I think acknowledging uncertainty is one of the most important jobs of science communicators. It’s important that they say, “…but we really don’t know for sure” and emphasize when something is theoretical, a best guess, or a rough model. I think Matt and team do this very well.
Unfortunately, there are people that take that "we really don't know for sure" comment as a negative as "proof" of whatever thing they are pushing instead. The internet is full of them.
I still think it's important that scientists be factual about the uncertainty, though. The alternative whacko theories also have uncertainty, so if we hold ourselves to that standard, we can also rationally hold them to their even greater degrees of uncertainty. When we try to pretend that a current theory is 100% certain and factual just to win an argument with idiots, it invites obvious and IMHO reasonable criticism of all of science.

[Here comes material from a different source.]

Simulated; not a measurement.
{"formula": "BaMgAu2Ga2", "space_group": "P-3m1", "property": "plasma frequency and Fermi velocity", "method": {"name": "r²SCAN", "program": "The DFT code and BoltzTraP2 26.3.1", "known_error": "In our tests on 28 metals, its plasma frequencies missed the measured ones by 13% in the median and were mostly too high, most of all in the magnets Fe and FeSn, at 1.7 and 2.6 times the measured."}, "notes": ["BoltzTraP2 interpolated the bands from 415 irreducible k-points. The sums over the Fermi surface are at 300 K, without spin–orbit coupling. The plasma frequency is Drude's, unscreened. All electrons are taken to have one mean free path λ, which isn't calculated. Correlations that make electrons heavier are left out."], "structure": {"cell": {"a": 4.493, "c": 7.857}, "sites": [["Ba", "1a", 0, 0, 0], ["Mg", "1b", 0, 0, 0.5], ["Au", "2d", "1/3", "2/3", 0.3282], ["Ga", "2d", "1/3", "2/3", 0.6898]], "relaxed_in": "r²SCAN", "starting_structure": "a calculated one from the Alexandria database"}, "values": {"plasma_frequency_eV": 5.04, "rms_fermi_velocity_1e5_m_per_s": 7.73, "resistivity_times_mean_free_path_1e-16_ohm_m2": 16.4, "lowest_plasma_frequency_eV": 1.04, "highest_plasma_frequency_eV": 6.13, "resistivity_times_mean_free_path_along_best_axis_1e-16_ohm_m2": 11.2, "resistivity_times_mean_free_path_along_worst_axis_1e-16_ohm_m2": 222}, "ground_state": {"method": "r²SCAN", "program": "dft", "energy_above_hull_meV_per_atom": 0, "magnetic_order": "none"}, "notes_on_the_results": {"notes": ["The plasma frequency is 6.13 eV in the ab plane and 1.04 along c, with a root mean square of 5.04. On their own k-mesh, these sums have 0.37 states per eV and atom at the Fermi level.", "The resistivity times λ is 11.2 × 10⁻¹⁶ Ω m² in the ab plane and 222 along c, with a harmonic mean of 16.4."]}, "run_times": {"this_property": ["r²SCAN single point with band energies, 2 runs (6 atoms, 375 k-points): 14 s (bands at 76 k-points) and 20 s (bands at 202 k-points) on 4 vCPUs (AMD EPYC).", "r²SCAN single point with band energies, 3 runs (6 atoms, 375 k-points): from 8 s to 9 s (both of those: bands at 320 k-points) on 16 vCPUs (AMD EPYC), summing to 26 s.", "BoltzTraP2, band interpolation and Boltzmann transport, 3 runs (6 atoms, 5 bands): from 7 s (415 irreducible k-points) to 9 s (76 irreducible k-points) on 4 vCPUs (AMD EPYC), summing to 24 s.", "Together these used 11 vCPU-minutes."]}}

Science is not a set of facts caved in stone. Science is a process; a way of thinking critically and exploring the boundaries of reality in a way that makes a best effort at getting closer and closer to the boundaries of the knowable in a rational and reasonably-objective way. It often makes missteps and corrections along the way, and we can acknowledge that openly while also contrasting it to non-science junk that isn't even on the right track.
I've come to somewhat randomly expose a few of my major biases and preconceptions in the last couple months, which has been very interesting. This video hits the nail on the head for science communication (the 2nd half is the meta portion, the 1st half addresses a specific issue): https://www.youtube.com/watch?v=KzpIsjgapAk
I took a philosophy class one where several of the participants were getting upset that there weren’t just facts to learn because up to that point they had not been exposed to any kind of uncertainty. These were mostly students in the sciences too.
Kurzgesagt has acknowledged this was a problem with some of their earlier videos, but they're trying to do better with presenting any uncertainty around the topics they cover from now on.
I believe they did it on this video called "Can You Trust Kurzgesagt?". They also removed a few of their older videos at the time because they had this exact issue of presenting as fact some things that were not at all certain.
> because they / Matt often acknowledge uncertainty
Great pun! :D
They also will present the strengths and weaknesses of various 'competing' theories. For ones that have been shown to be incorrect, they still present them accurately and well and explain how those theories led to our current, more correct understanding. For ones that are still being considered they will tell you evidence for and against.
I think this show is what made me realize that physics isn't one unified whole, but rather a lot of different models that are all somehow wrong (but still better than what they were built on!), and that there's conflicting evidence for each of them.
The way a lot of so-called science channels make the mistake of presenting theories as facts is why I've dropped most of them. Spacetime has been the only show I've never had that complaint with. Kurzegesagt was an especially big offender in that manner.